Señor Vivo and the Coca Lord is a highly amusing book with a very serious message, but de Bernières never lets lets the humour diminish the importance of his comment on the South American (particularly Columbia’s) drug culture. Señor Vivo and the Coca Lord is, at times, both violent and horrific – but the violence is never gratuitous. De Bernières’ strength lies in his ability to seamlessly blend the horror and the humour, which confronts and engages the reader, and represents the vast differences in South American society. De Bernières examines the lives of all those involved in the South American drug trade – from the government ministers who want to both accept bribes and be rid of the drug lords, to the victims of the drug lords’ violence, the police, and ordinary people who want to make a difference.

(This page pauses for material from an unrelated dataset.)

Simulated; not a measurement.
{"formula": "TiCoIrAl", "space_group": "F-43m", "property": "Mössbauer parameters", "of": {"nucleus": "193Ir"}, "method": {"name": "r²SCAN", "program": "our DFT code", "known_error": "In our tests its isomer shifts missed 7 measured ones by 0.12 mm/s on average, of a range of 2.5, but none was in an alloy."}, "notes": ["The parameters are for atoms at rest. They are calculated with harder PAW data than usual. Velocities are for the γ ray of 73 keV. The splitting has the sign of eQVzz, for the ground level's tabulated quadrupole moment Q of +751 mb (Stone, IAEA, INDC(NDS)-0833, 2021).", "The hyperfine field rests on the calculated magnetic order, leaves out its orbital and dipolar parts, which can be as large, and isn't given as a value. It has hardly been tested at this nucleus, and may be several times off.", "The isomer shift is against Ir metal, from the density at the nucleus by a straight line that is fitted to the measured shifts of 7 sites. So few sites make the known error itself unsure, and five of them are complex ions, which we calculated in salts of our own choice. We have compared this nucleus's splitting with measurement in only one oxide, where they agreed.", "Spin–orbit coupling is left out, which can move the gradients at and beside Ir. In our tests it moved some heavy elements' by next to nothing, and Bi's in Bi₂Se₃ by over half.", "The gradients are those of the magnetic state, whose order, uneven filling of the orbitals or slight distortion can give a site a gradient or an asymmetry that the structure's symmetry forbids.", "In our repeats, our DFT code's and VASP's largest splittings of this nucleus differed by over a quarter in 8 of 34 crystals.", "The remaining notes are on the crystal's structure and ground state.", "r²SCAN can give a metal moments that are too large, or that the real one lacks, and can choose the wrong order."], "structure": {"cell": {"a": 5.992}, "sites": [["Ti", "4a", 0, 0, 0], ["Co", "4c", 0.25, 0.25, 0.25], ["Ir", "4d", 0.75, 0.75, 0.75], ["Al", "4b", 0.5, 0.5, 0.5]], "relaxed_in": "r²SCAN", "starting_structure": "a calculated one from the Open Quantum Materials Database"}, "values": {"sites": {"Ir": {"isomer_shift_mm_per_s": 1.29, "contact_hyperfine_field_T": null}}}, "ground_state": {"method": "r²SCAN", "program": "our DFT code", "energy_above_hull_meV_per_atom": 0, "magnetic_order": "antiferromagnetic"}, "notes_on_the_results": {"notes": ["At Ir, a coarser mesh of k-points changes the quadrupole splitting by 0.02 mm/s.", "At Ir the calculation gives a contact hyperfine field of size 28.3 T.", "By Löwdin's projections, Ir's d orbitals hold 8.09 electrons, and dxy + dx²−y² − (dxz + dyz)/2 − dz² is −0.01, with z along the axis of Vzz. These counts move charge from anions to cations, so they compare only between sites with like neighbours, and to about 0.03 electron. A positive imbalance makes Vzz more positive, but uneven p orbitals, which aren't counted, often outweigh it.", "The structure's symmetry would allow no gradient at Ir, but the magnetic order, or a distortion too slight to be shown, breaks that symmetry."]}, "run_times": {"this_property": ["Our DFT code, r²SCAN single point with electric field gradients, 2 runs (8 atoms, spin-polarised, 800 eV cutoff): 63 s (1,694 k-points) and 2.0 min (3,528 k-points) on 16 vCPUs (AMD EPYC).", "Our DFT code, r²SCAN single point (8 atoms, 2,048 k-points, spin-polarised): 72 s on 16 vCPUs (AMD EPYC).", "Together these used 68 vCPU-minutes."]}}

De Bernières writing describes the lives of his characters in great detail, bringing them vividly to life in the reader’s imagination. This detail, however, avoids the mundane and has amusing details about characters with even a very minor part:

This angel was hook-nosed and senile, with crumpled feathers hopping with fleas. The nimbus around its head was of a greyish pallor, it salivated copiously through its missing teeth and could not remember its name when Garcia demanded to know it. In disgust, the latter threw open his door with the intention of wasting no more time on this pitiful creature and of joining in with the festivities, only to find that they were already all over.


The light-hearted sections of the book, however, do not diminish the horror of the drugs trade, but rather act as a foil to expose the evils of drug production, and provides a hope that even in a society so badly affected by drugs, corruption, and civil war, there is still a human (or even angelic) story that can bring a smile to some-one’s face. De Bernières certainly never shies away from describing what the coca barons are involved in, and employs grotesque detail to shock the reader. This detail is never used gratuitously – only one murder is described in great detail, but the reader is reminded of the torture methods used by the henchmen throughout the book. The single murder scene stays fresh in the reader’s memory as a harrowing reminder of what is happening now in other parts of the world.

De Bernières’ portrays the lives of all those involved in the drugs trade to bring a message to all his readers: everyone has their part to play in improving this world. His message is for the politicians who must decide whether to accept the bribes or to stand up against the drugs trade. He speaks to the members of the police and armed forces who also, must let their conscience win over their greed. He tells the victims that there can be hope. Most importantly, however, he tells us all that, in the middle of it all, an ordinary citizen (Dionisio Vivo) who wants to change something, can. Although Dionisio Vivo falls far short of completely ridding his home country the problem, de Bernières’ central character is one to inspire us all to speak out against the evils in society.